When there is product/market fit, customers order as quickly as you can produce the product, and usage growth matches the speed at which you add servers. The money customers pay accumulates in your company’s account, and you hire salespeople as quickly as possible. Journalists call because they have heard about your hot product and want to talk to you. You start receiving the Harvard Business School's annual entrepreneur award, and VCs are watching your house, eager to invest in your company. But in reality, many startups fail before achieving product/market fit, and they fail because they never achieved PMF.

Furthermore, I believe the life of any startup can be divided into two parts: before product/market fit (referred to as "BPMF") and after product/market fit ("APMF"). When you are in BPMF, focus entirely on achieving PMF, doing everything possible to make the product/market fit, including changing team members, redoing the product, entering different markets, doing everything to dig for users, or raising more funds—whatever you need.

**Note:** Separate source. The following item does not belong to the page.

We ran optB88-vdW//r²SCAN+rVV10 on the reaction O-H* + MoCl5 → O-MoCl4* + HCl at a full inhibitor layer of ethanethiol (bound by EtSH + OH* → C2H5S* + H2O; 4.5 per nm²), less one molecule per cell, on amorphous Al₂O₃ with 7.2×10¹⁴ OH/cm² (1.11 nm² of surface per supercell) (remark: not checked against measurements; one patch of a glass that a learned potential made; the slab has a lower form) and found that its energy of the transition state with respect to the separated reactants is -0.76 eV, its activation energy Ea referenced to the adsorbed state is 0.79 eV, its inhibitor-induced shift in transition-state energy (inhibited minus uninhibited surface, each at its best site) is 0.47 eV, its reaction energy with the products still adsorbed, referenced to the separated reactants is -1.46 eV and its reaction energy from the separated reactants to the separated products is -1.19 eV. When gallium-doped 4H-SiC (P6_3mc) with [Ga_C] = 7.6×10²⁰ cm⁻³ (1.56% of that sublattice) (neutral impurity under periodic boundary conditions, hexagonal-layer site surrounded by 4 Si, site-symmetry group 3m, cell held at the undoped r2SCAN lattice, without spin-orbit coupling) is calculated with HSE06 on r²SCAN geometries (remark: not checked against measurements; another form is close in energy, and other methods may prefer it), the calculated mean energy of the third-lowest minority-spin impurity band in the gap (above the valence band edge) is 1.66 eV, the calculated bottom of the third-lowest minority-spin impurity band in the gap (above the valence band edge) is 1.63 eV, the calculated top of the third-lowest minority-spin impurity band in the gap (above the valence band edge) is 1.76 eV, the filling of the third-lowest minority-spin impurity band in the gap is 25 %, the share on Ga of the third-lowest minority-spin impurity band in the gap is 30 % and the share on Ga's neighbors of the third-lowest minority-spin impurity band in the gap is 25 %. We ran r²SCAN+rVV10 on TiF4 adsorbed on a free monolayer of MoS2 (coverage 0.72 per nm², intact) (remark: not checked against measurements) and found that its E_ads (negative for stable adsorption) is -0.34 eV. We ran RPBE ΔSCF on r²SCAN+rVV10 geometries on a surface Ru atom (bonded to 6 Al and 4 Ru, and to F of the adsorbate; level with the adsorbate-free surface's top heavy atom; one of 3 alike) beside reacted SF4 (split into FS (on Ru), F (on Al) and 2 × F (on Al and Ru)) on bare RuAl(110) (coverage 1.00 per nm²) (remark: its lab check passed, but had no case like this; other products may be lower) and found that its EB(Ru 3d5/2) − EB(substrate Ru 3d5/2) is -0.19 eV. When a full inhibitor layer of butyltrihydroxysilane (bound by Si(nBu)(OH)3 → SiC4H11O3* + H*, opening a bond of the surface) on SiOCH, modeled as methylated amorphous SiO₂ with 2.8 Si-CH₃ and 1.4 OH per nm² (2.8 molecules per nm² in a 1.45 nm² surface cell) is calculated with rev-vdW-DF2//r²SCAN+rVV10 (remark: r2SCAN+rVV10 missed its lab check on layers' densities and losses; one patch of a glass that a learned potential made; the slab may have a lower form), the average ΔE of reaction per molecule is -1.55 eV and the re-adsorption reaction energy of the least strongly bound molecule is -1.48 eV. When an adsorbed layer of N,N'-dimethylacetamidinate (Me-amd) ligands on ruthenium (101̄1) (0.93 nm² cell, Me-amd: N,N'-dimethylacetamidinate) is calculated with rev-vdW-DF2 (remark: a forced packing, past saturation), the WF at 4.3 per nm² is 2.28 eV and the mean Bader partial charge summed over each adsorbate, at 4.3 adsorbates per square nanometer is -0.51 e. We ran PBE0-D3(BJ)//ωB97X-D3(BJ) on the gas-phase dissociative electron attachment e⁻ + RuCl2(NH2) → RuCl2 + NH2⁻ (remark: not checked against measurements) and found that its thermochemical threshold at 0 K is 1.63 eV. We ran r2SCAN meta-GGA on wurtzite AlN alloyed with La at 33.3% of the cation sites ((0001)-oriented film at -1% biaxial strain, single Al₃₂La₁₆N₄₈ special quasirandom structure) (remark: the same calculation in r2SCAN+rVV10 missed its lab check) and found that its electromechanical coupling coefficient k_t² is 2.2 %. We ran rev-vdW-DF2 on cyclo[CH(SiCl3)CHCHCHCH] adsorbed on Si-terminated CoSi2(111) and found that its adsorption-induced change in zero-point energy is 0.01 eV, its net QTAIM charge on the adsorbate is -0.07 e, its work function shift on adsorption at 1 adsorbate per 1.12 nm² is -0.50 eV and its largest harmonic frequency of the adsorbed species is 3136 cm⁻¹. When W on Hf's site in monoclinic HfO2 in P21/c (net spin 1 μB at charge +1 and 2 μB at charge 0) is calculated with HSE06 hybrid DFT, the configuration coordinate displacement ΔQ for the +1/0 transition is 1.76 amu^½ Å and the max. atomic displacement, +1/0 is 0.11 Å. When a Ga atom (bonded to 5 O at 1.84 to 2.19 Å) in amorphous GaZnO_x (Ga/Zn = 2/1) (pristine, quenched model 1) is calculated with r2SCAN meta-GGA (remark: such values missed their lab check; a learned potential made the glass; the sign means little, as η is near 1), the ⁷¹Ga quadrupole coupling C_Q (eQV_zz/h) is 15.1 MHz and the electric-field-gradient (EFG) asymmetry η is 0.96. When a single potassium atom adsorbed on a suspended InSe monolayer is calculated with rev-vdW-DF2, the stable defect charge q (EF = midgap) is 1 e. When the reaction FeH(CO)₃(g) + e⁻ → Fe(CO)₃⁻(g) + H(g) is calculated with r²SCAN-D4//ωB97X-D3(BJ) (remark: not checked against measurements; a ground state's spin is unsure), the thermochemical threshold at 0 K is 0.68 eV. When the gas-phase dissociation AlCl2(OH)⁻ → AlCl(OH)⁻ + Cl is calculated with ωB97M-V//ωB97X-D3(BJ) (remark: not checked against measurements), the 0 K dissociation energy is 3.84 eV. We ran LAK on r²SCAN geometries on an In atom (bonded to 6 O; 2.98 Å from the defect) at an O vacancy holding two H (charge +2; as one H on metal and a hydroxyl; the missing O was bonded to 1 In and 3 Zn; nearest metals Zn at 2.0 Å, Zn at 2.0 Å, In at 2.1 Å, Zn at 2.4 Å and Zn at 3.6 Å) in In-Ga-Zn oxide (amorphous, 1:1:2 metal atomic ratio) (remark: such values missed their lab check, which had only other elements; a learned potential made the glass; the sign means little, as η is near 1) and found that its quadrupole coupling constant C_Q of ¹¹⁵In is -162 MHz. We ran RPBE ΔSCF on r²SCAN+rVV10 geometries on an N atom (bonded to 2 C and Si, and to Ir of the surface; one of 2 alike) of intact adsorbed SiMe2(NMe2)2 on bare Ir(111) surface (adsorbed at a surface density of 0.98 × 10¹⁴ per cm²) (remark: its lab check passed, but had no case like this) and found that its N 1s XPS peak position on a Fermi-referenced binding-energy scale calibrated with one measured line is 399.61 eV. We ran HSE06 on r²SCAN geometries on an O atom (bonded to 2 In and 2 Zn at 1.93 to 2.25 Å) in In-Ga-Zn oxide (amorphous, 5:1:6 metal atomic ratio) (pristine, quenched model 1) (remark: such values missed their lab check; a learned potential made the glass) and found that its oxygen-17 quadrupolar coupling C_Q is 2.32 MHz. We ran HSE06 hybrid DFT on Al on Zn's site next to a vacancy of In in InGaZnO4 in P2/m (Ga and Zn ordered in rows, charge -1, spin 1/2, on the In site with 6 O at a mean 2.19 Å, about Cs symmetry, nucleus: In with 6 O at 2.10 to 2.28 Å, 2.22 Å from the atom with the most spin, mean of 2 alike) (remark: the isotropic part lacks core polarization) and found that its isotropic part of the ¹¹⁵In hyperfine interaction is -78.8 MHz and its b(¹¹⁵In) (A∥ = a + 2b) is -2.14 MHz. When anatase TiO2 with 1 Zr for Ti in 8 formula units ((101) film at +2% biaxial strain, space group P1, the ideal anatase cell's axes, single domain at 0 K and fixed strain) is calculated with r²SCAN+rVV10 with PBEsol's Born charges and ε∞ (remark: this method missed its lab check; the cell is polar, so this may be a frozen ferroelectric's response), the smallest principal value of the zero-frequency dielectric tensor is 28.1, the middle eigenvalue of the static dielectric tensor is 61.9 and the largest principal component of the total (electronic + ionic) static dielectric tensor is 93.2. When the hydrolysis of the Si–F bond in SiH₂(SiH₃)–F (a cluster model of halogen-etched silicon) in aqueous solution (associative reaction in pure water with 3 more waters included explicitly) is calculated with ωB97M-V/SMD//B3LYP-D4 (remark: this method missed its lab check), the in vacuo electronic energy contribution to the free energy of activation at 25 °C is 82.6 kJ/mol, the continuum solvation contribution to the Gibbs energy of activation at 25 °C is -63.9 kJ/mol, the zero-point energy contribution to the Gibbs free energy of activation at 25 °C is 5.2 kJ/mol, the ΔH‡_thermal (25 °C, excl. ZPE) is -2.5 kJ/mol and the entropic component of the activation free energy (−TΔS, 25 °C) is 45.1 kJ/mol. When Fe adatom on a free-standing 1T-PtSe₂ monolayer with a nearest-neighbour Se divacancy across the layer, one vacancy in the top and one in the bottom face (adsorbed state, 46-atom supercell of the sheet) is calculated with HSE06+rVV10 on r²SCAN+rVV10 geometries, the energy of the highest occupied state referenced to the atom-side vacuum level is -5.39 eV and the LUMO energy relative to the vacuum level on the atom's side is -4.50 eV. When a pseudomorphic Fe film on W(110) is calculated with RPBE (remark: the same calculation in r2SCAN+rVV10 missed its lab check on wetting), the differential formation energy per atom of monolayer 1, unstrained bulk metal reference (wetting if negative) is -0.19 eV, the formation energy per atom of monolayer 2 relative to the unstrained bulk metal is 0.02 eV, the formation energy per atom of monolayer 3 relative to the unstrained bulk metal is 0.18 eV, the excess surface energy of the monolayer-covered substrate over the bare substrate, bulk-metal reference is -0.41 J/m2, the adsorption energy per atom of the first monolayer, free-atom reference (positive = exothermic) is 4.46 eV and the ΔE_bury per atom (first ML beneath one substrate layer) is 0.62 eV. We ran DFT (PBEsol) on Cl substituted for Si at the (011) twin boundary in TiSi₂ (C54 structure) (solute density 0.88 per nm², axis labels chosen so that a < b < c) (remark: not checked against measurements) and found that its E_seg at the most stable site vs. the same site type in bulk TiSi₂ (negative if bound) is -0.04 eV. We ran r²SCAN+rVV10 on a free-standing ZrO₂ slab (parent phase: monoclinic P21/c, orientation: (001), cation layers: 6) (surface loading of 1 NH₃ for every 27 Å² of each face) (remark: not checked against measurements) and found that its avg. M–NH₂ bond length (surface NH₂, bound to 2 cations) is 2.28 Å, its average Bader charge of surface NH₂ bonded to 2 cations is -0.59 e, its mean cation–O bond length for 2-coordinate O at the surface is 2.01 Å, its average Bader charge of surface O_2c is -1.26 e, its mean cation–O bond length for 3-coordinate O at the surface is 2.13 Å and its average Bader charge of surface O_3c is -1.33 e.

When you are truly engaged in the PMF process, you can ignore all other factors. Whenever you see a successful startup, you will see that it has achieved product/market fit—and in the process, it may have messed up other things, such as marketing plans, media relations, compensation policies, etc. But this does not hinder the success of that startup.

Conversely, you will see that many well-run startups have everything in place, with sound human resources policies, excellent sales models, thorough marketing plans, outstanding interview processes, delicious catering, 30-inch monitors for all programmers, and top VCs on the board, yet they fall off a cliff because they cannot find the PMF point.

Ironically, once a startup succeeds, when you ask the founders what made the company successful, they often list various things unrelated to success. People find it hard to understand the causal relationship, but in almost all cases, the reason is actually PMF. Otherwise, what else could it be?